Question

A disc of radius R is rotating with an angular speed ωo about a horizontal axis. It is placed on a horizontal table. The coefficient of kinetic friction is µ_k.

1. What was the velocity of its centre of mass before being brought in contact with the table?
2. What happens to the linear velocity of a point on its rim when placed in contact with the table?
3. What happens to the linear speed of the centre of mass when disc is placed in contact with the table?
4. Which force is responsible for the effects in (b) and (c).
5. What condition should be satisfied for rolling to begin?
6. Calculate the time taken for the rolling to begin.

Answer 1

a. Before being brought in contact with the table the disc was in pure rotational motion hence, v_CM = 0.

b. When the disc is placed in contact with the table due to friction velocity of a point on the rim decreases.

c.
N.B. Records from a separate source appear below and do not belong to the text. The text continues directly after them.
{"compound": "CsNbOCl4", "space_group": "C2", "method": "r2SCAN+rVV10", "ΔE(VB1–VB2) [eV]": 0.04}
First-principles data

Task: estimate the DFT (PBE) result for the (100) surface plane of titanium orthosilicate (TiSiO$_{4}$) (Cmmm, No. 65) (9.4 Å thick film).
Answer: theoretical energy gap 0.7 eV

Q: What does PBEsol+D3(BJ) give for BiSb$_{3}$Se$_{6}$ (Cm, No. 8) (remark: doubtful: the gap is so narrow that the bands may be crossed or inverted)?
A: The theoretical energy gap is 0.1 eV.

Task: estimate the DFT (PBE) result for a 2D form of CdTeMoO$_{6}$ (P$\bar{4}$2$_{1}$m, No. 113) (1 ML).
Answer: theoretical energy gap 3.2 eV
Experimentally, bulk CdTeMoO6 (tetragonal, P-421m) has a band gap of 3.59 eV.

Task: estimate the r2SCAN meta-GGA result for Co$_{4}$GeSi$_{3}$ (Pm, No. 6).
Answer: theoretical energy gap 0.0 eV

Task: estimate the GLLB-SC result for a (110)-oriented slab of zinc telluride (ZnTe) (around 9 Å in thickness).
Answer: theoretical energy gap 2.8 eV

Q: What does DFT (PBEsol) give for the (11$\bar{2}$0) surface plane of ZrHfC$_{2}$ (R$\bar{3}$m, No. 166) (9.8 Å thick film)?
A: The theoretical energy gap is 0.0 eV.

Task: estimate the HSE06@PBE result for the (010) surface plane of Zn$_{2}$CdSSe$_{2}$ (Cm, No. 8) (4.1 Å thick film).
Answer: theoretical energy gap 3.2 eV

Q: What does HSE06@PBE give for the (001) surface plane of magnesium tantalate (MgTa$_{2}$O$_{6}$) (P4$_{2}$/mnm, No. 136) (9.3 Å thick film)?
A: The theoretical energy gap is 4.6 eV.
Experiment gives bulk MgTa2O6 (P42/mnm) a band gap of 4.28 eV (absorption edge in optical transmission).

Q: What does HSE06@PBE give for the (10-10) surface of MgLiP (P-62m) (22.7 Å film)?
A: The theoretical energy gap is 1.1 eV.
Experiment gives bulk MgLiP (F-43m) an optical gap of 2.43 eV (taken as a direct gap, at an unstated temperature).

Task: estimate the PBE0@PBE result for the (100) surface of SnSi2Ge3 (I-4m2) (8.1 Å film, hydrogen-capped).
Answer: theoretical energy gap 2.2 eV

Task: estimate the HSE06 hybrid DFT result for a sheet of ZrSSe.
Answer: theoretical energy gap 1.4 eV

Task: estimate the HSE06@PBE result for Hf$_{2}$GeSiO$_{8}$ (C2, No. 5).
Answer: theoretical energy gap 6.3 eV

Task: estimate the WC result for ScAlN2 (R-3m).
Answer: theoretical energy gap 0.7 eV

Task: estimate the HSE06 hybrid DFT result for AlInZnO$_{4}$ (R3m, No. 160).
Answer: theoretical energy gap 3.5 eV

Task: estimate the HSE06 hybrid DFT result for a 2D form of PtPdTe$_{4}$O$_{10}$ (P$\bar{1}$, No. 2) (2 monolayers).
Answer: theoretical energy gap 2.0 eV

Task: estimate the DFT (PBEsol) result for a 2D form of Mo$_{2}$S$_{3}$Te.
Answer: theoretical energy gap 1.5 eV

Task: estimate the DFT (PBE) result for the (010) surface plane of CdPt$_{2}$CaSr (Imm2, No. 44) (8.8 Å thick film).
Answer: theoretical energy gap 0.0 eV

Task: estimate the PBE0 result for ScInN$_{2}$ (Cm, No. 8).
Answer: theoretical energy gap 3.2 eV

Q: What does PBE0@PBE give for wurtzite aluminum arsenide (P6$_{3}$mc, No. 186)?
A: The theoretical energy gap is 3.1 eV.
Experimentally, AlAs (phase not stated) has a band gap of 2.23 eV (4 K, indirect).

Task: estimate the r2SCAN meta-GGA result for the (10$\bar{1}$0) surface plane of Sn$_{2}$AuNi (P$\bar{3}$m1, No. 164) (10.9 Å thick film).
Answer: theoretical energy gap 0.0 eV

Q: What does DFT (PBEsol) give for NbTa$_{5}$C$_{3}$ (Cm, No. 8)?
A: The theoretical energy gap is 0.0 eV.

Q: What does LDA (VWN) give for ZrHfS$_{4}$ (C2/m, No. 12)?
A: The theoretical energy gap is 0.6 eV.

Task: estimate the RPBE result for the (010) surface plane of SnSiO$_{4}$ (Cmmm, No. 65) (6.5 Å thick film).
Answer: theoretical energy gap 1.6 eV

Q: What does PBE0@PBE give for a 2D form of ZrHfSe$_{4}$ (C2/m, No. 12) (1 ML)?
A: The theoretical energy gap is 1.8 eV.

When the rotating disc is placed in contact with the table due to friction centre of mass acquires some linear velocity.

d. Friction is responsible for the effects in (b) and (c) .

e. When rolling starts v_CM = ωR.

Where ω is the angular speed of the disc when rolling just starts.

f. Acceleration produced in the centre of mass due to friction

a_CM = `F/M - (μ_k  mg)/m = μ_k g`

Angular retardation is produced by the torque due to friction.

α = `τ/I = (μ_k  mgR)/I`  ......[∵ τ = (μ_kN)R = μ_kmgR]

∴ v_CM = u_CM + a_CMt

⇒ v_CM =  μ_kgt  ......(∵ u_CM = 0)

And ω = ω₀ + αt

⇒ `ω = ω_0 - (μ_k mgR)/I t`

For rolling without slipping, `v_(CM)/R` = ω

 ⇒ `v_(CM)/R = ω_0 - (μ_k mgR)/I t`

`(μ_k g t)/R = ω_0 - (μ_k mgR)/I t`

t = `(Rω_0)/(μ_kg(1 + (mR^2)/I))`